Grace sure does!  And I’m so glad for it.

Tonight Kurt had a long day at work.  Final exams, for lack of a better phrase, are next week for his students, and like any group of students, they’ve let their studying to the last minute.  Kurt came home for less than an hour for lunch, stopped by for another hour to grab dinner, and then came home for good at 8:30pm — and he went in at 7am this morning.  Poor guy.  This meant I had to do the whole bedtime routine for the girls, which generally isn’t my job.  Ever since Kurt came home from his first deployment after Grace was born, he decided it would be his job to put the kids to bed.  Considering he’s been on shore duty for the last two years, I haven’t had to do it very many times.

But every so often, Grace requests that I read to her, even though Kurt’s putting her to bed.  And of course I oblige every time.  For a while we were reading The Little Prince, but somehow we never managed to finish it.  Oops.

We have a new book now!  I managed to score a set of Laura Ingalls Wilder’s books  that was printed in the 1970s so that I could have the lovely Garth Williams illustrations with them.  Tonight we opened Little House in Big Woods, and Grace seemed quite enthralled by it, even without a picture on every page.  We got all the way through the first chapter, cuddling and snuggling in my little reading nook in my bedroom, before Daddy got home to finish putting her to bed.

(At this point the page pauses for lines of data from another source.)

DFT results

Li4BaCd in R-3m
functional: r²SCAN+rVV10
calculated bandgap energy: 0.00 eV

VO (vanadium monoxide) in Pmmn, #59
functional: DFT-HSE06
calculated bandgap energy: 3.32 eV

SnS2 (tin disulfide) in R-3m, #166
functional: DFT-HSE06
calculated bandgap energy: 1.96 eV
lab value: SnS2 (P-3m1): band gap = 2.1 eV (n-type)

BiOBr (bismuth oxybromide) in Pnma, #62
functional: HSE06+D3
calculated bandgap energy: 3.64 eV
lab value: BiOBr (phase not stated): band gap = 2.73 eV (pristine photocatalyst)

RbSnAs in P6_3mc, #186
functional: G0W0 with spin-orbit coupling
calculated bandgap energy: 1.12 eV

BaAg2Bi2 in I4/mmm, #139
functional: DFT-r2SCAN
calculated bandgap energy: 0.00 eV

Ba2BiInS5 in Cmc21
functional: DD-RSH-CAM with spin-orbit coupling
calculated bandgap energy: 2.40 eV
lab value: band gap = 1.55 eV (UV-vis-NIR optical absorption)

Tl2Cu2ThTe4 in C2/m, #12
functional: DFT-HSE06
calculated bandgap energy: 1.04 eV

Li3HS in P4/mbm, #127
functional: r²SCAN+rVV10
calculated bandgap energy: 4.71 eV

Cs3PdF5 in P4/mbm
functional: r²SCAN+rVV10
calculated bandgap energy: 2.81 eV

GaH2(NH2) in Amm2, #38
functional: HSE06+D3
calculated bandgap energy: 4.46 eV

Y2HgS4 in Fd-3m, #227
functional: DFT-HSE06
calculated bandgap energy: 1.25 eV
Calculated properties

r2SCAN on r2SCAN+rVV10 geometries predicts that a surface Hf atom (bonded to 6 O, and to F of the adsorbate; 1.0 Å below the adsorbate-free surface's top heavy atom; one of 3 alike) beside reacted NF3 (split into NO (with O from the slab, with no bond to the surface) and 3 × F (on Hf)) on bare, unpassivated ($\bar{1}$11) surface of the monoclinic polymorph of HfO$_{2}$ (coverage 0.76 per nm²) (remark: other products may be lower) has a Bader charge of Hf (ground state) of 2.69 e, a Bader charge of Hf (with the core hole, counting its charge) of 2.85 e and a range of the initial-state Hf 4f7/2 shifts over the like atoms (highest less lowest) of 0.35 eV.

r2SCAN-D4//PBE0-D3(BJ) predicts that the gas-phase reaction SiMe3(NEt2) + NH3 → SiMe3(NH2) + HNEt2 (remark: not checked against measurements; the barrier from the reactants' complex may be much higher) has an activation enthalpy at 298 K (one step, from separated reactants) of 128.6 kJ/mol.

I think I get as much out of this time with her as she does.  My parents weren’t really hands-on parents, being too busy providing a good life for my siblings and I, so I did a lot all on my own.  I read voraciously, whatever I wanted to, but I always wanted to talk about what I was reading, or what was going on in my life.  But my parents had other things going on that took up all their time.

Now I’m sharing so much with Grace, reading and cuddling with her, playing with her and just listening to her.  And it’s not just good for her.  It’s good for me.  No matter how crappy my day has been, it never fails to make me feel better to do something so simple with her.

I just wonder what’s going to happen when ME gets to this age.  Will I be pulled in two different directions, or will I have two kids to have fun with and pal around with?  I hope it’s the latter.  I don’t really have any good models for parenting this whole sibling thing.  My memory really starts when I was 6, when I went to go live with my dad, and by that time my sister was so much older than me (she’s only four years older, but she was five grades ahead of me), and our personalities were so different, that I know my parents dealt with us completely differently.  And I don’t really remember my sister and I doing something with just my mom.  Of course, that was a weird situation, my mom being “just” my stepmom.  Plus my brother, aside from being the opposite gender, is ten years younger than me, so I felt more like his favorite aunt than his big sister.  He and I did a lot together, but not really with our parents.  They just took us wherever it is that we needed to go.

I guess I’ll make it up as I go along.  That’s what all adults do, right?  Right???